Democrats on the House Oversight Committee want ten years of Trump's taxes, according, well, to Republicans on the committee who are trying to sandbag the move.
The House Oversight and Reform Committee is seeking 10 years of President Donald Trump’s financial records from an accounting firm, two Republicans on the panel revealed on Wednesday.
The Democrat-led committee asked Mazars USA, a tax and accounting firm, for documents related to Trump’s finances, with a focus on the president’s effort to bid on the Buffalo Bills, according to Rep. Jim Jordan (R-Ohio), the top Republican on the Oversight panel, and Rep. Mark Meadows (R-N.C.), a senior member of the committee.
It appears to reflect an effort by the committee to follow up on former Trump attorney and fixer Michael Cohen’s testimony before the panel last month. Cohen told lawmakers that Trump inflated his personal net worth as he sought to buy the NFL team.

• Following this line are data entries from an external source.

Computed properties of BaCdMgTeO6 (F-43m)

BaCdMgTeO6 was built from BaSrMgTeO6 (F-43m) by replacing Sr by Cd.

Method
The geometry is from PBEsol (VASP, 520 eV cutoff) under symmetry constraints. Single-point runs followed with G0W0@PBEsol (VASP). Values from the machine-learned potential SevenNet-0 and r2SCAN (GPAW) follow a separate relaxation.

Computing times, on virtual CPUs of a shared server
Method | k-points | One run
PBEsol (VASP) | 5×5×5 | not given
r2SCAN (GPAW) | 5×5×5 | 8.6 min on 8 CPUs
HSE06@PBE (GPAW) | 3×3×3 | 96 s on 2 CPUs
G0W0@PBEsol (VASP) | 3×3×3 | not given
SevenNet-0 | n/a | under 1 s on 1 CPU
One run is the wall time to compute the 10-atom cell from scratch, at fixed geometry with those k-points, plus any analysis of its bands, orbitals and charges, which differs between methods.

A machine-learned potential finds that this structure, once disturbed, distorts and gains at least 63 meV per atom. The G0W0@PBEsol gap is rough, as its k-mesh is coarse. Spin-orbit coupling is left out of the properties listed below, though the crystal holds Te.

Structure
The crystal is cubic, F-43m (No. 216), with a = 7.949 Å. Its sites are O 24f (0, 0, 0.258); Mg 4a (0, 0, 0); Cd 4d (1/4, 1/4, 3/4); Te 4b (0, 0, 1/2); Ba 4c (1/4, 1/4, 1/4). Mg has 6 O at 2.05 Å; Te has 6 O at 1.93 Å.

Stability
At 0 K, PBEsol finds it unstable, with imaginary vibration at the zone centre (down to 269i cm⁻¹).

Properties
Band gap (eV): PBEsol gives 0.16, G0W0@PBEsol gives 1.25, r2SCAN gives 0.85
Formation energy (eV/atom): PBEsol gives −1.857, SevenNet-0 gives −1.792, r2SCAN gives −1.982
Volume per atom (Å³): PBEsol gives 12.56, SevenNet-0 gives 13.13, r2SCAN gives 12.58
Harmonic-mean electron mass (m_e): r2SCAN gives 0.260
Highest TO phonon at Γ (cm⁻¹): PBEsol gives 776, SevenNet-0 gives 739

The PBEsol gap is so narrow that the bands may be crossed or inverted. The hybrid HSE06@PBE in the program GPAW disagrees on the band gap, giving 1.85 eV.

Jordan and Meadows, two of the president’s closest allies on Capitol Hill, made the revelations in a letter to Chairman Elijah Cummings (D-Md.) in which they alleged that the request for such information about Trump “appears to depart from responsible and legitimate oversight,” and is intended “solely to embarrass President Trump and to advance the relentless Democrat attacks upon the Trump administration.”

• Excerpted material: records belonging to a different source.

BaAu2Ni (R-3m)

BaAu2Ni was derived from BaIr2Ni (R-3m) by replacing Ir by Au.

Method
r2SCAN: meta-GGA DFT (our DFT code), gave the structure
HSE06: hybrid DFT (our DFT code), relaxed for itself

Computing times, on virtual CPUs of a shared AMD EPYC server
Method | k-points | One run
r2SCAN (our DFT code) | 11×11×11 | 65 s on 1 CPU
MS-B86bl (VASP) | 11×11×11 | not given
r2SCAN+rVV10+SOC (our DFT code) | 11×11×11 | 66 s on 2 CPUs
HSE06 (our DFT code) | 9×9×9 | 36 s on 8 CPUs
HSE12s+SOC (our DFT code) | 9×9×9 | 3.3 min on 16 CPUs
One run is the wall time to compute the 4-atom cell from scratch, at fixed geometry with those k-points, plus any analysis of its bands, orbitals and charges, which differs between methods.

The properties listed below are for a state with no moment on Ni. The plasma energy is the unscreened one, from the bands' slopes on the Fermi surface, which was sampled on a fine grid of its own, and not on the k-mesh. It is not the plasmon's energy, which is shifted by transitions between bands. Among metals that have been measured, Drude fits to optical data mostly come within 10% of such values for simple and noble metals. They are up to about 40% lower for transition metals and their compounds, and lower still for strongly correlated ones. The mean over directions is a root mean square, and can be far from the value in any one direction: here the values in the basal plane and along c differ by a factor of up to 2.6. Spin-orbit coupling can matter with Au: in tests on metals with 5d elements, it lowered the plasma energy by 5% typically and 17% at most. The resistivity is only the part that phonons cause in a perfect, ordered crystal, by the Boltzmann equation with harmonic phonons and no thermal expansion. In tests, half of 74 compounds measured 1.1 to 2 times r2SCAN's value, or 1.2 to 2.1 times PBEsol's, in part from their defects. A quarter measured more, carbides often several times as much, and a few about a third less than was computed. Spin-orbit coupling is left out, and can matter with Au: in tests with Ta, W, Re, Ir and Pt, leaving it out put the resistivity 4 to 36% low. The mean over directions is the inverse of the mean conductivity, and is near a polycrystal's value. HSE06 tends to make a metal's bands too wide and its moments too large, so a GGA is often nearer to measurement.

Structure
{"space_group": "R-3m (No. 166, hexagonal axes)", "abc_angstrom": [4.473, 4.473, 16.674], "angles": [90, 90, 120], "sites": [["Ni", "3b", 0, 0, 0.5], ["Ba", "3a", 0, 0, 0], ["Au", "6c", 0, 0, 0.1977]]}

Stability
At 0 K, r2SCAN finds no imaginary vibration in a supercell of 256 atoms.

Properties
Property | Method and value
Formation energy (eV/atom) | r2SCAN gives −0.382, HSE06 gives −0.313
Volume per atom (Å³) | r2SCAN gives 24.08, HSE06 gives 24.36
Resistivity from phonons at 300 K (mean over directions), in μΩ cm | r2SCAN gives 17.4
Drude plasma energy (mean over directions), in eV | r2SCAN gives 4.44

It has no band gap in r2SCAN. It has none in HSE06 or HSE12s+SOC either.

Their letter comes after Trump and his allies have claimed vindication after Attorney General William Barr informed congressional leaders on Sunday that special counsel Robert Mueller’s 22-month investigation was unable to establish that Trump or his campaign conspired with Russians during the 2016 election.
The president and his supporters on Capitol Hill have called on Democrats to cease their investigations into the president, which they have long derided as politically motivated.
“We should not waste our limited resources and energies on matters that do not improve the operations of the federal government or better the lives of our constituents,” Jordan and Meadows wrote, calling Cummings’ investigation “an ill-conceived inquiry into the finances of President Trump when he was a private citizen.”
The lawmakers sent a separate letter to Victor Wahba, the chairman and chief executive officer of Mazars USA, stating that Cummings did not consult with the GOP side of the committee before request the documents on Trump’s finances.
Elijah Cummings is having none of it.
Cummings dismissed the Republicans’ letters.
“If they had their way, the committee would just close up shop for the next two years, but that is not what the American people elected us to do,” Cummings said. “We are following up on specific allegations regarding the president’s actions based on corroborating documents obtained by the committee, and we will continue our efforts to conduct credible, robust, and independent oversight.”
We'll see how this battle turns out, but I'm willing to bet that between the White House and SCOTUS that at the very least they can keep this tied up for months, if not well into 2021 and beyond. Trump knows full well that his financial records for the last decade being made public would be his end, politically, as well as from a criminal standpoint.